List every surname of a person that appears in the article about the NSA's phone records collection, including any used as part of a longer phrase. Give each surname once, in order of first appearance.
··· Document segment
At Long Last, NSA Finally Recommends Its Bulk Phone Collection Program Be Put Out Of Its Misery

from the DNR-please dept

Early last month, it appeared the NSA was ready to shut down its bulk phone records collection. The subject of the first Snowden leak was argued to be an essential part of the national security process, but as it underwent significant modifications, the NSA seemed willing to sacrifice a program of dwindling value to save its more intrusive collections.

This perhaps inadvertent revelation came via a podcast, which is just the way things are done these days. Appearing on the Lawfare podcast, national security advisor Luke Murry had this to say about the Section 215 phone records collection:

Mr. Murry brought up the pending expiration of the Freedom Act, but then disclosed that the Trump administration “hasn’t actually been using it for the past six months.”

“I’m actually not certain that the administration will want to start that back up,” Mr. Murry said.

NSA abandonware. That’s one for the history books. This comment has now received official backup from the NSA, which has informed its oversight that it’s not really interested in continuing this surveillance program.
······
··· Dataset extract
single point in our DFT code, with a search for lower electronic states, 5 runs (100 to 127 atoms): 50 to 147 s each on 16 vCPUs (AMD EPYC, AMD EPYC 9755, Intel Xeon).", "RPBE single point in our DFT code, with a search for lower electronic states, 5 runs (100 to 127 atoms): 32 to 88 s each on 16 vCPUs (AMD EPYC, Intel Xeon).", "HSE06-D3(BJ) single point in our DFT code, with a search for lower electronic states (105 atoms): 20 s on one H200.", "ωB97M-V single point in our DFT code, with a search for lower electronic states (105 atoms): 47 s on one H200.", "HSE06-D3(BJ) single point in our DFT code, with a search for lower electronic states, 4 runs (100 to 127 atoms): 563 to 877 s each on 16 vCPUs (AMD EPYC, Intel Xeon).", "ωB97M-V single point in our DFT code, with a search for lower electronic states, 4 runs (100 to 127 atoms): 2,640 to 3,282 s each on 16 vCPUs (AMD EPYC, Intel Xeon).", "search for a molecule's low forms with the learned potential OrbMol-v2, 3 runs (5 to 27 atoms): 16 to 78 s each on 8 vCPUs (Intel Xeon).", "r²SCAN+rVV10 relaxation of a molecule in our DFT code, with the learned potential OrbMol-v2 choosing the steps, 4 runs (5 to 27 atoms): 21 to 208 s each on 16 vCPUs (AMD EPYC).", "r²SCAN+rVV10 single point of a molecule in our DFT code, with a search for lower electronic states, 2 runs (5 to 11 atoms): 57 to 74 s each on 8 vCPUs (AMD EPYC).", "rev-vdW-DF2 single point of a molecule in our DFT code, with a search for lower electronic states, 2 runs (5 to 11 atoms): 22 to 30 s each on 8 vCPUs (AMD EPYC).", "RPBE single point of a molecule in our DFT code, with a search for lower electronic states, 2 runs (5 to 11 atoms): 11 to 16 s each on 8 vCPUs (AMD EPYC).", "HSE06-D3(BJ) single point of a molecule in our DFT code, with a search for lower electronic states (11 atoms): 37 s on 8 vCPUs (AMD EPYC).", "ωB97M-V single point of a molecule in our DFT code, with a search for lower electronic states (11 atoms): 92 s on 8 vCPUs (AMD EPYC).", "r²SCAN+rVV10 single point of a molecule in our DFT code, with a search for lower electronic states, 2 runs (27 atoms): 209 to 241 s each on 16 vCPUs (AMD EPYC 9755).", "rev-vdW-DF2 single point of a molecule in our DFT code, with a search for lower electronic states (27 atoms): 115 s on 16 vCPUs (Intel Xeon).", "RPBE single point of a molecule in our DFT code, with a search for lower electronic states (27 atoms): 23 s on 16 vCPUs (AMD EPYC).", "HSE06-D3(BJ) single point of a molecule in our DFT code, with a search for lower electronic states (27 atoms): 235 s on 16 vCPUs (Intel Xeon).", "ωB97M-V single point of a molecule in our DFT code, with a search for lower electronic states (27 atoms): 260 s on 16 vCPUs (AMD EPYC).", "HSE06-D3(BJ) single point of a molecule in our DFT code, with a search for lower electronic states (5 atoms): 11 s on one H200.", "ωB97M-V single point of a molecule in our DFT code, with a search for lower electronic states (5 atoms): 17 s on one H100."]}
······
Answer for this exercise -
Snowden
Murry
Trump